The problem
According to the web page on database failures and backup, which mode should be enabled if loss of data is unacceptable?

Extracted text
※

| < Day Day Up > |
|
Every single system is prone to failures: natural, mechanical, or electronic. This could be the human system, automobiles, computer hardware, elevators, application servers, applications, database servers, databases, networks, or network connectivity. Based on the critical nature of the item and its everyday use, these types of failures need an alternative way to provide the required service and/or a method to keep the systems up and functioning. For example, the human system can fail due to sickness; to avoid falling sick the human body needs exercise, good food, and general care, so the body's metabolism works efficiently and keeps the body healthy. An automobile can fail due to a simple problem like a flat tire. A backup option in this case would be a spare tire and some essential tools to replace the tire. In some unavoidable conditions an alternative to the automobile has to be used (bus or taxi). Electronic devices such as computer hardware are prone to failures; hardware comes in many forms throughout the entire enterprise configuration. Normally protection against hardware failures is obtained by providing redundancy at all tiers of the configuration. This helps because, when one component fails, the others will help continue operation.
On the database side, the storage system that physically stores the data needs to be protected. Mirroring the disk, where the data is copied to another disk to provide safety, and failover when a disk in the array fails, will provide the required redundancy against disk failures. The disk redundant configuration is achieved by following an appropriate RAID configuration, as discussed in Chapter 2 (Hardware Concepts).
What happens when a privileged user deletes rows from a table in a production database? What happens when this damage is only noticed after a few days? What happens when lightning hits the production center and the electric grid, causing a short circuit that damages the entire storage subsystem? In all these situations an alternative method over and beyond the redundant hardware architecture is required to get to the bottom of the problem for its resolution, namely, a process to retrieve and recover the lost data.
The answer to this is that a copy of the data needs to be saved regularly to another medium and stored in a remote location. Such a method of data storage will protect the enterprise from losing its valuable data. The method of copying data from a live system for storage in a remote location is called a backup process.
Backup and recovery methods for a database under RAC are similar to the procedures used in a single stand-alone configuration. RAC supports all the backup features of an Oracle database running in single-instance mode.
While defining database configuration specifications (RAC or non- RAC) the following should be considered:
If loss of data is unacceptable, the ARCHIVELOG mode should be enabled.
All instances in a RAC configuration should be set to automatic archiving.
The archive destination for each instance needs to be available to each specific instance only during normal operation, but they have to be made available to the other instances performing recovery following a media failure.

※

Data extracts
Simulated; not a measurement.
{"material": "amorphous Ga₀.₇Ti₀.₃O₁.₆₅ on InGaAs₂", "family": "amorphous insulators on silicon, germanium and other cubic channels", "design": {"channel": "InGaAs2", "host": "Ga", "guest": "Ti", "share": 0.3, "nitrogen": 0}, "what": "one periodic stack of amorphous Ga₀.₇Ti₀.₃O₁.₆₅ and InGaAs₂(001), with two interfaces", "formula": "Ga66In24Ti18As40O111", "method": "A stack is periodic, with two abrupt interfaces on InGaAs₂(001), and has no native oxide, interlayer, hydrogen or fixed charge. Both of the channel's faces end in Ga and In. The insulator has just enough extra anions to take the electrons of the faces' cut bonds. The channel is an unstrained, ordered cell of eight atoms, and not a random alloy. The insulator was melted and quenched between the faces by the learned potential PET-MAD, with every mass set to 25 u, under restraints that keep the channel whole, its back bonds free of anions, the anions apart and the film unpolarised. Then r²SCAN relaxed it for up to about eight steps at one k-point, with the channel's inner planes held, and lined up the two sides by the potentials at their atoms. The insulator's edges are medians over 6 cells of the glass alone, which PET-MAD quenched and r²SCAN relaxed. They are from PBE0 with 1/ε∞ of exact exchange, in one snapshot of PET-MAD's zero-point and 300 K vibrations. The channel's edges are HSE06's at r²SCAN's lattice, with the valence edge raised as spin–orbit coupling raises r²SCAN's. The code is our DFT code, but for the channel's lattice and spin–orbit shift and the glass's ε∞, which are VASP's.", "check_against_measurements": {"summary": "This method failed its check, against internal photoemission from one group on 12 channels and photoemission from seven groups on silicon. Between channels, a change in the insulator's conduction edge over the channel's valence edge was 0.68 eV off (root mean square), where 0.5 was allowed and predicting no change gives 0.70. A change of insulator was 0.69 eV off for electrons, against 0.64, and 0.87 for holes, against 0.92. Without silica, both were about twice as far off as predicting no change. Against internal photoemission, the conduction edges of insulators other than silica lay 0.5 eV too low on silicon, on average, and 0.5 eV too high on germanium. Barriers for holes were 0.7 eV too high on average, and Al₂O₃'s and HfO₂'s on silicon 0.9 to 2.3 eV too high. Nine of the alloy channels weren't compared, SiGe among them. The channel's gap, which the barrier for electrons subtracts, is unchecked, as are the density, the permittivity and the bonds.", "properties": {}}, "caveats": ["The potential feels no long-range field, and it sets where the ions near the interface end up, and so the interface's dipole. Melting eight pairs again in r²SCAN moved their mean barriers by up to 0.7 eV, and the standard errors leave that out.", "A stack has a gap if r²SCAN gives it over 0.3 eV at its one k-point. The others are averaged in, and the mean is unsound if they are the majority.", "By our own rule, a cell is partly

※

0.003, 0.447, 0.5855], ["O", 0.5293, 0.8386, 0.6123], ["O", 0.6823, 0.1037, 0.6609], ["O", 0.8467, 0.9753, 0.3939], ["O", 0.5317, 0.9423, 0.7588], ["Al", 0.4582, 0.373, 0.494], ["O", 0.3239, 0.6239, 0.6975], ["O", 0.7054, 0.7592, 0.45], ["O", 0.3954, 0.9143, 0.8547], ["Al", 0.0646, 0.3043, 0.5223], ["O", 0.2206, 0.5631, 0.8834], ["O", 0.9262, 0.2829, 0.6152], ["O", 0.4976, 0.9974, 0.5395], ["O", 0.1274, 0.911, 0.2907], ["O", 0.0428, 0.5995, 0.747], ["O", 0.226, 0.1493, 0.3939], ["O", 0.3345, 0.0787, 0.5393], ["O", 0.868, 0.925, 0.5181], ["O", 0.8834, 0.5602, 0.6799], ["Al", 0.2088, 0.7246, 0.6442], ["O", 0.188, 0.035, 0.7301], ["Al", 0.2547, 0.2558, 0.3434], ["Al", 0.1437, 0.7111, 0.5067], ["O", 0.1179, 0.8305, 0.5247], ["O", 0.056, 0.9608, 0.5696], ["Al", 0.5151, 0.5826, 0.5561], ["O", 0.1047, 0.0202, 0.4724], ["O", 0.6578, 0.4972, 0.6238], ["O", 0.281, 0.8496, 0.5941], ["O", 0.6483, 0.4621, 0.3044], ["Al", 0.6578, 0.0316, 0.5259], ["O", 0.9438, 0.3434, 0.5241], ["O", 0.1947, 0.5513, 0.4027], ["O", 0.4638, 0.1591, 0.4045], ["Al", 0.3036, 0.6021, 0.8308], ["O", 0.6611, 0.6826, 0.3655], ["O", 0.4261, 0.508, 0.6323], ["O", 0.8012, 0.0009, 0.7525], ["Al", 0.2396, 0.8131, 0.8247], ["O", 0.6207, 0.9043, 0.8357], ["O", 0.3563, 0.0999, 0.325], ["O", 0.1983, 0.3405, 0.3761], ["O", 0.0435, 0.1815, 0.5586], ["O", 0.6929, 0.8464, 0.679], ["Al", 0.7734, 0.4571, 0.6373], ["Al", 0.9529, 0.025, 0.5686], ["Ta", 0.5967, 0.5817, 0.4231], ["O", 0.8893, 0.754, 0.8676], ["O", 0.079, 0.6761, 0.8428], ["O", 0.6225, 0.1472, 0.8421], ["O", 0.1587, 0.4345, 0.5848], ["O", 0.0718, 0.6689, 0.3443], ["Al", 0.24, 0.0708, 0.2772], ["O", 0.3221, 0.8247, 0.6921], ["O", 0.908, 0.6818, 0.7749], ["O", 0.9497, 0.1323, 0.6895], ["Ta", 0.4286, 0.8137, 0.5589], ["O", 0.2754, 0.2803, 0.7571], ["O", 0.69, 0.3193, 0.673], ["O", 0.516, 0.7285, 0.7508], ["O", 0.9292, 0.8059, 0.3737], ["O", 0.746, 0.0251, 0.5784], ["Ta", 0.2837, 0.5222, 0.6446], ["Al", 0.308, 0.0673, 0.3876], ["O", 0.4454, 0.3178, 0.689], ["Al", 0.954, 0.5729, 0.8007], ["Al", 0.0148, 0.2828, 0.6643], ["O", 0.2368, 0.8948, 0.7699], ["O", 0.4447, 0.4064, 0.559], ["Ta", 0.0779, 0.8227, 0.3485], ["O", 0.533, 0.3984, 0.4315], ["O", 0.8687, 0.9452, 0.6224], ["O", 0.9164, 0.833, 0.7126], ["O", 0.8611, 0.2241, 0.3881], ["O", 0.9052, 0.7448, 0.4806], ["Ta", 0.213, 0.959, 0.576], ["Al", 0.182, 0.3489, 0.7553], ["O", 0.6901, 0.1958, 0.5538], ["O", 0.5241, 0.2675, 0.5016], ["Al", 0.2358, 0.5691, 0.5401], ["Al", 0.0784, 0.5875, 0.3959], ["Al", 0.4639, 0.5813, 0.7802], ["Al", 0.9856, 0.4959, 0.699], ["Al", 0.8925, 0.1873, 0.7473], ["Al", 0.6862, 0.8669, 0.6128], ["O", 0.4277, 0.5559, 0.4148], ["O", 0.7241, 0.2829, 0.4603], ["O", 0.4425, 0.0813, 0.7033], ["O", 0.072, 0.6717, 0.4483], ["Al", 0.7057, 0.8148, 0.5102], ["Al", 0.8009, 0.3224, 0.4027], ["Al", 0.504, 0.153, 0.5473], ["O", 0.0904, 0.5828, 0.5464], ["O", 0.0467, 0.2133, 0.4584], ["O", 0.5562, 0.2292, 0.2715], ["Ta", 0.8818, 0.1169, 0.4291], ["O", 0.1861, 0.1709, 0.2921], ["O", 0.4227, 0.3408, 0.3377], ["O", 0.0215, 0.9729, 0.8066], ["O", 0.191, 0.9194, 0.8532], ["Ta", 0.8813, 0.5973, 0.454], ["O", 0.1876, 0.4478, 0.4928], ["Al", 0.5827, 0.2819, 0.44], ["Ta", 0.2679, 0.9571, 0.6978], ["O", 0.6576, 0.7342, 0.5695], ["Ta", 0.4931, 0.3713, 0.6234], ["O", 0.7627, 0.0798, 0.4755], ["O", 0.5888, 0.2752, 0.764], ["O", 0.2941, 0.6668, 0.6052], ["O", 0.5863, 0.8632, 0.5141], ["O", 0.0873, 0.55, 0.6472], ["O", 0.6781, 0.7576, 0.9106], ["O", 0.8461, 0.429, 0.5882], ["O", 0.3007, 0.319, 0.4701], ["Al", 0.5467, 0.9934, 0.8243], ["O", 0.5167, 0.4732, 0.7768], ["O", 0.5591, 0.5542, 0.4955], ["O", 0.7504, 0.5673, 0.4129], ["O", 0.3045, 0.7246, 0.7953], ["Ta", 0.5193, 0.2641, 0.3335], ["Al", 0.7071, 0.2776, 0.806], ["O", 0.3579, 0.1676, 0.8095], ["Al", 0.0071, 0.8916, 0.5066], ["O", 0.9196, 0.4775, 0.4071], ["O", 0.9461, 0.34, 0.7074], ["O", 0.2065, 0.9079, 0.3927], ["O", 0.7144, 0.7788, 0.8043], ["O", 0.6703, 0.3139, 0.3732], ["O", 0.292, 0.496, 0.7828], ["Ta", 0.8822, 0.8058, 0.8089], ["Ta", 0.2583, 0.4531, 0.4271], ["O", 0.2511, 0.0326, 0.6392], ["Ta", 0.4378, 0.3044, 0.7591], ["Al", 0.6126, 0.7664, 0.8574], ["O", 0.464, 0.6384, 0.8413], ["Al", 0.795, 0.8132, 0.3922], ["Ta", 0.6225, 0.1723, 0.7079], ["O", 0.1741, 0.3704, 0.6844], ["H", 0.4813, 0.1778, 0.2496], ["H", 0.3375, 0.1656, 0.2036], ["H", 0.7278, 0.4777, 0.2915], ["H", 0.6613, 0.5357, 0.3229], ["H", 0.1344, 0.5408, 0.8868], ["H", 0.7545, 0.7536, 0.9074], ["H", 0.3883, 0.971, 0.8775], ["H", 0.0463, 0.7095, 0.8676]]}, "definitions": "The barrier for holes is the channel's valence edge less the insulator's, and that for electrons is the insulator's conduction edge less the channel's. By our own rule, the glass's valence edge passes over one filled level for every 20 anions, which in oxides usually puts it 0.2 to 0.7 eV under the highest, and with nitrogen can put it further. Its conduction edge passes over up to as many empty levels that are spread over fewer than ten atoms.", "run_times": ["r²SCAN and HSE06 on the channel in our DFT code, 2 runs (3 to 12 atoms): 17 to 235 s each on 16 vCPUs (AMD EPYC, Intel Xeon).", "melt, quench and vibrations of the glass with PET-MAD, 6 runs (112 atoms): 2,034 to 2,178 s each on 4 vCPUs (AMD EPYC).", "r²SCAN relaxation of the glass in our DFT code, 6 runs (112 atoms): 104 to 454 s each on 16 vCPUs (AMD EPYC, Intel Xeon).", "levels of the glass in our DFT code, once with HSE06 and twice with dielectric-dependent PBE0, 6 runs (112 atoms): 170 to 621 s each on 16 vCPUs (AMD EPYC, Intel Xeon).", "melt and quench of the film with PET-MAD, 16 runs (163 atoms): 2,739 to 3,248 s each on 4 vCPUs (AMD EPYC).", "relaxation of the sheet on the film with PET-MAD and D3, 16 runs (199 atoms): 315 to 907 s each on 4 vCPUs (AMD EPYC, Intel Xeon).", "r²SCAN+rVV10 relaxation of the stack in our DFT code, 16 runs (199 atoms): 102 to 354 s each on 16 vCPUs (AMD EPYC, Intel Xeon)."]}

※

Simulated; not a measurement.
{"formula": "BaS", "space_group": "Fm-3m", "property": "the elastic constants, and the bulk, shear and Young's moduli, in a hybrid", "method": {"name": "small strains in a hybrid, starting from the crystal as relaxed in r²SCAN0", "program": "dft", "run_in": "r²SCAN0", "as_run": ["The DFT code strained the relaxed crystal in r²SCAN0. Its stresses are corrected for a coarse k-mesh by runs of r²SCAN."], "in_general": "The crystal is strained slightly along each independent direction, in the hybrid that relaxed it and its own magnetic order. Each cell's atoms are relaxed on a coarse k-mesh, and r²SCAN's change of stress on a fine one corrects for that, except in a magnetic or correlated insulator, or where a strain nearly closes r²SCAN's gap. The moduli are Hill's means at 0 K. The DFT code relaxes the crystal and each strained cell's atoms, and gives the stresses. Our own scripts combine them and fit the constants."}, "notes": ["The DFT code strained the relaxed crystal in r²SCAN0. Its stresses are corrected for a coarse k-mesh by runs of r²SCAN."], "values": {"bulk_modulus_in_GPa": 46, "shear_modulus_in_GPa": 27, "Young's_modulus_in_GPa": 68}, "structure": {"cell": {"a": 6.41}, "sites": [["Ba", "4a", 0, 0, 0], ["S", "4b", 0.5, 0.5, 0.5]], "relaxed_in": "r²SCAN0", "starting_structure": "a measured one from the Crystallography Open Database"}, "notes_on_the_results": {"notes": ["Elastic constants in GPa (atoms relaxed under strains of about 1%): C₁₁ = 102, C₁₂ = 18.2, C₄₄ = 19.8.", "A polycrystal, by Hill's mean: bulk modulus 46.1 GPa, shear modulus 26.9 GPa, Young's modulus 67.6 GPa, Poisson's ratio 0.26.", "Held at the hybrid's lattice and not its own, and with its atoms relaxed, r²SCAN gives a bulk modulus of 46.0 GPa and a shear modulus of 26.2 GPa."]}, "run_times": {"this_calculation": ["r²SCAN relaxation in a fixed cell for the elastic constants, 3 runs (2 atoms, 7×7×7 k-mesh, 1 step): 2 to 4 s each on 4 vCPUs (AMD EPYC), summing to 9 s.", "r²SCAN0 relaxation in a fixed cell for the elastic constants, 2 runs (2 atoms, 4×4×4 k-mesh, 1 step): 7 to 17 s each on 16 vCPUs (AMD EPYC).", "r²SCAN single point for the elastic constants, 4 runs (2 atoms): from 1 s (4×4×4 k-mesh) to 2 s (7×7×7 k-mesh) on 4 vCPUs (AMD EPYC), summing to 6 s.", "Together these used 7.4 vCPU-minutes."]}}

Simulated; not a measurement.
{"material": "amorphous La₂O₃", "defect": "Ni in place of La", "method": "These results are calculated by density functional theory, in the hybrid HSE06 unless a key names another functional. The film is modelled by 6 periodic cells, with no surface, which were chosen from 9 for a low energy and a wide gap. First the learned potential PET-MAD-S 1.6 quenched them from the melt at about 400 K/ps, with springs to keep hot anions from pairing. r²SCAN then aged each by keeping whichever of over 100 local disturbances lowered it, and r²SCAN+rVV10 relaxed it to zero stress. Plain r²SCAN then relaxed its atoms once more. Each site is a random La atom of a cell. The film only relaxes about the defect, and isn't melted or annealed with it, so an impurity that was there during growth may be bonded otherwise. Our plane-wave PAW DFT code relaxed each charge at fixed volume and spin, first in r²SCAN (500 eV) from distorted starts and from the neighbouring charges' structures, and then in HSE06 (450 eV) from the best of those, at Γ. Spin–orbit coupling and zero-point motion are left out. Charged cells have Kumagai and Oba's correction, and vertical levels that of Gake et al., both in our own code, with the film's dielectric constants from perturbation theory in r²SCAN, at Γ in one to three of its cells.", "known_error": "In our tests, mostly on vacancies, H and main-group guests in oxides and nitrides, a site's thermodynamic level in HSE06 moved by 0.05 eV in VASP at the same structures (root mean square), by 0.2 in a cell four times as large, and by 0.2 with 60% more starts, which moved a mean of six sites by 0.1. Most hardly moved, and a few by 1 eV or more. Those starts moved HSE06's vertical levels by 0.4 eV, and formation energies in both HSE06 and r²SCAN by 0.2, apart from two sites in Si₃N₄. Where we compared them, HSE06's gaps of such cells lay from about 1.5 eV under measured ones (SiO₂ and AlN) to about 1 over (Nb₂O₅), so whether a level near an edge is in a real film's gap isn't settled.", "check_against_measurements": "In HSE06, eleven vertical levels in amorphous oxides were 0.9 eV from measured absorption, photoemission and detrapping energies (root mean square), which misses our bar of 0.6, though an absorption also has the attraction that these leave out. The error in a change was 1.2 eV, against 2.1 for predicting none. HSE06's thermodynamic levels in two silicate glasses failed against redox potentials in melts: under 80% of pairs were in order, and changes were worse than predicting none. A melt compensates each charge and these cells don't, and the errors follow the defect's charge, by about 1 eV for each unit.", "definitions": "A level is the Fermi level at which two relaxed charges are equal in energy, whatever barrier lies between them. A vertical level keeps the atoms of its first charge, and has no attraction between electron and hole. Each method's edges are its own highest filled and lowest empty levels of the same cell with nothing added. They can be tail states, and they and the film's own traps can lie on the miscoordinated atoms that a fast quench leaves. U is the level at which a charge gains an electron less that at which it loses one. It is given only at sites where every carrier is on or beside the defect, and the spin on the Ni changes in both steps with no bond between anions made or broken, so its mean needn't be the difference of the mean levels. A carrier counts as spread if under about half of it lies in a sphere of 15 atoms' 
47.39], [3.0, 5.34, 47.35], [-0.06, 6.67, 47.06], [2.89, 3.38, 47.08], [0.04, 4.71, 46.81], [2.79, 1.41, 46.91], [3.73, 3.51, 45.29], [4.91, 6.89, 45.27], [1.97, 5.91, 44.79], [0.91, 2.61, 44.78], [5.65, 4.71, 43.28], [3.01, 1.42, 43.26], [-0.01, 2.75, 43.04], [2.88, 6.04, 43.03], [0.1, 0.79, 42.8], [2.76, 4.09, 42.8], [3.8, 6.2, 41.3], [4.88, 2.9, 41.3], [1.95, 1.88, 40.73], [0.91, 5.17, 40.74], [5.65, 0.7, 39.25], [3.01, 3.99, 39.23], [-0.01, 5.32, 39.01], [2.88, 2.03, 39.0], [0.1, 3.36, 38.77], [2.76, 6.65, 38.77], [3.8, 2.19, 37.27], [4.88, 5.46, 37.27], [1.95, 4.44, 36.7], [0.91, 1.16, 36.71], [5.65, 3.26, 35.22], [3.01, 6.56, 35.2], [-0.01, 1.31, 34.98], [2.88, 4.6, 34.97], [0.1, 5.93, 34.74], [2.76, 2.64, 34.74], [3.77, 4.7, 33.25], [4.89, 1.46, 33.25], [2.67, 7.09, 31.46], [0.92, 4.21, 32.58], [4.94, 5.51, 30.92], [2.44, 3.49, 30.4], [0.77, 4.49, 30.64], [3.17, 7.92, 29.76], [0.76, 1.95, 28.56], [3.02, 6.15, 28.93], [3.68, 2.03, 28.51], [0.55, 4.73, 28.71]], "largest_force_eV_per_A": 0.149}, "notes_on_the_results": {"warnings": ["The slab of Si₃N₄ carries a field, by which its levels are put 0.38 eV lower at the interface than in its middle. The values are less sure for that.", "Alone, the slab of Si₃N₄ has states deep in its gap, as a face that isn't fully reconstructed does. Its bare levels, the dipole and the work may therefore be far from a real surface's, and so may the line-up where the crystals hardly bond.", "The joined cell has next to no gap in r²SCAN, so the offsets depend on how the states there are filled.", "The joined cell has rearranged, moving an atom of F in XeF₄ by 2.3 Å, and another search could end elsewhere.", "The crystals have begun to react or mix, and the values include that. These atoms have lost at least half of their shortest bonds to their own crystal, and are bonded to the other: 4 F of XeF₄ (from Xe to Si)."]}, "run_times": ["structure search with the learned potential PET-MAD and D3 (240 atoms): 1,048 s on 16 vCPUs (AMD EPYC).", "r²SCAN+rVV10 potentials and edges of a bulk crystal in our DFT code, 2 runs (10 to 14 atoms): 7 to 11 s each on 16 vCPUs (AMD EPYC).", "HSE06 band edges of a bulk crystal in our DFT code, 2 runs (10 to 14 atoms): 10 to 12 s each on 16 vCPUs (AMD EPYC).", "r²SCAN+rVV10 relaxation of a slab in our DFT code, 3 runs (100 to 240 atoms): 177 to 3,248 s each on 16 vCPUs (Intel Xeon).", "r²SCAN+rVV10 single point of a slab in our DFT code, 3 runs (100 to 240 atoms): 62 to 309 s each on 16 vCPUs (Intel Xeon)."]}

※

Task result
The ARCHIVELOG mode.